Data structures are fundamental components in R that allow you to store and organize data. Understanding these structures is crucial for effective data analysis and programming in R. The primary data structures in R include vectors, matrices, arrays, data frames, and lists.
1. Vectors
A vector is the most basic data structure in R. It is a sequence of elements of the same type. There are different types of vectors, including numeric, integer, character, logical, and complex.
Creating Vectors –
- Numeric Vector:
> numeric_vector <- c(1, 2, 3, 4)
- Character Vector:
> char_vector <- c(“a”, “b”, “c”)
- Logical Vector:
> logical_vector <- c(TRUE, FALSE, TRUE)
Accessing Elements –
- Single Element:
> numeric_vector[2] # Output: 2
- Multiple Elements:
> numeric_vector[c(1, 3)] # Output: 1 3
> first_element <- numeric_vector[1]
> subset_vector <- char_vector[c(1, 3)]
2. Matrices
A matrix is a two-dimensional array where each element has the same type. It is essentially a collection of vectors with the same length.
Creating Matrices –
- Using matrix() function:
> matrix_1 <- matrix(c(1:9), nrow = 3, ncol = 3)
> row1 <- c(1, 2, 3)
> row2 <- c(4, 5, 6)
> matrix_2 <- rbind(row1, row2)
or
> matrix_1 <- matrix(c(1:9), nrow = 3, ncol = 3)
> matrix_2 <- rbind(c(1, 2, 3), c(4, 5, 6))
Accessing Elements –
Single Element:
> matrix_1[2, 3] # Second row, third column
Entire Row or Column:
> matrix_1[2, ] # Second row
3. Arrays
An array is similar to a matrix but can have more than two dimensions.
Creating Arrays –
> array_1 <- array(1:24, dim = c(3, 4, 2))
Accessing Elements –
- Single Element: array_1[2, 3, 1] # Second row, third column, first matrix
> array_1[2, 3, 1]
4. Data Frames
A data frame is a table or 2D array-like structure where each column can contain different types of data (numeric, character, logical, etc.).
Creating Data Frames –
> data_frame <- data.frame(
Name = c(“John”, “Jane”, “Tom”),
Age = c(28, 34, 23),
Gender = c(“M”, “F”, “M”)
)
Accessing Elements –
Single Element:
> data_frame[1, 2] # First row, second column
> data_frame[1, ] # First row only
Column by Name:
> data_frame$Age
5. Lists
A list is a versatile data structure that can hold elements of different types, such as numbers, strings, vectors, and even other lists.
Creating Lists –
> list_1 <- list(
Name = “John”,
Age = 28,
Scores = c(85, 90, 92)
)
Accessing Elements –
- Single Element:
> list_1$Name
- Nested Elements:
> list_1$Scores[2]
6. Tibbles
A modern version of data frames with enhanced features and better printing methods.
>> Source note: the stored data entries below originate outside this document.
Simulation summary

crystal & symmetry & system & theory & remark & formation enthalpy [eV] \\
\hline
Ba2ScPbO6 & Fm-3m & neutral H interstitial, 40-atom cell, from the pure elements & PET-OMAD-S (machine-learned potential) & - & -2.26 \\
monoclinic Ge$_{8}$S$_{3}$Se$_{4}$Te & Pm & point defect Vac$_{\mathrm{Se}}^{×}$ (site 4 of 4), 32-atom supercell, referenced to the pure elements & PET-OMAD-S (machine-learned potential) & doubtful: it includes the strain energy of another functional's geometry & 2.31 \\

CH + CH dissociation channel of the isolated C₂H₂ molecule, parent molecule: acetylene | r2SCAN-D4//ωB97X-D3(BJ) (remark: not checked against measurements) | bond dissociation energy at 0 K: 10.00 eV
otherwise hydrogen-terminated Si(110) surface, reaction Si2H6(g) → Si2H5* + H* (dissociative adsorption) at two bonded surface atoms (bare Si and bare Si), 1.25 nm² cell | transition-state theory on HSE06-D3(BJ)//r2SCAN+rVV10 with a CCSD(T) cluster correction (remark: r2SCAN+rVV10 missed its lab check on barriers) | log10 of the rate of crossing the barrier in s⁻¹ (from the gas at 1 Torr, per free site, 400 °C): 1.7 | log10 of the rate of crossing the barrier in s⁻¹ (from the gas at 1 Torr, per free site, 600 °C): 1.7 | log10 of the rate of crossing the barrier in s⁻¹ (from the gas at 1 Torr, per free site, 800 °C): 1.7 | log10 of the rate of crossing the barrier in s⁻¹ (from the gas at 1 Torr, per free site, 1000 °C): 1.8 | log10 of the rate constant of crossing the barrier in s⁻¹ (from the adsorbed state, 400 °C): 9.3 | log10 of the rate constant of crossing the barrier in s⁻¹ (from the adsorbed state, 600 °C): 9.9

r2SCAN+U run on lithium cobalt indium fluoride LiCoInF₆ [P4₂nm] finished: E_form = -2.76 eV per atom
Compound & Symmetry & Method & Reflectivity at 450 nm [%] & Reflectivity at 550 nm [%] & Reflectivity at 633 nm [%] & Reflectivity at 650 nm [%] \\
\hline
monoclinic ZnZr2Si2 & No. 12 & DFT (r2SCAN) & 47 & 50 & 51 & 51 \\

> install.packages(“tibble”)
> library(tibble)
> tibble_example <- tibble(
Name = c(“John”, “Jane”, “Tom”),
Age = c(28, 34, 23)
)
7. Factor
Used to handle categorical data, which can have fixed and known set of possible values.
> factor_example <- factor(c(“High”, “Medium”, “Low”, “Medium”, “High”))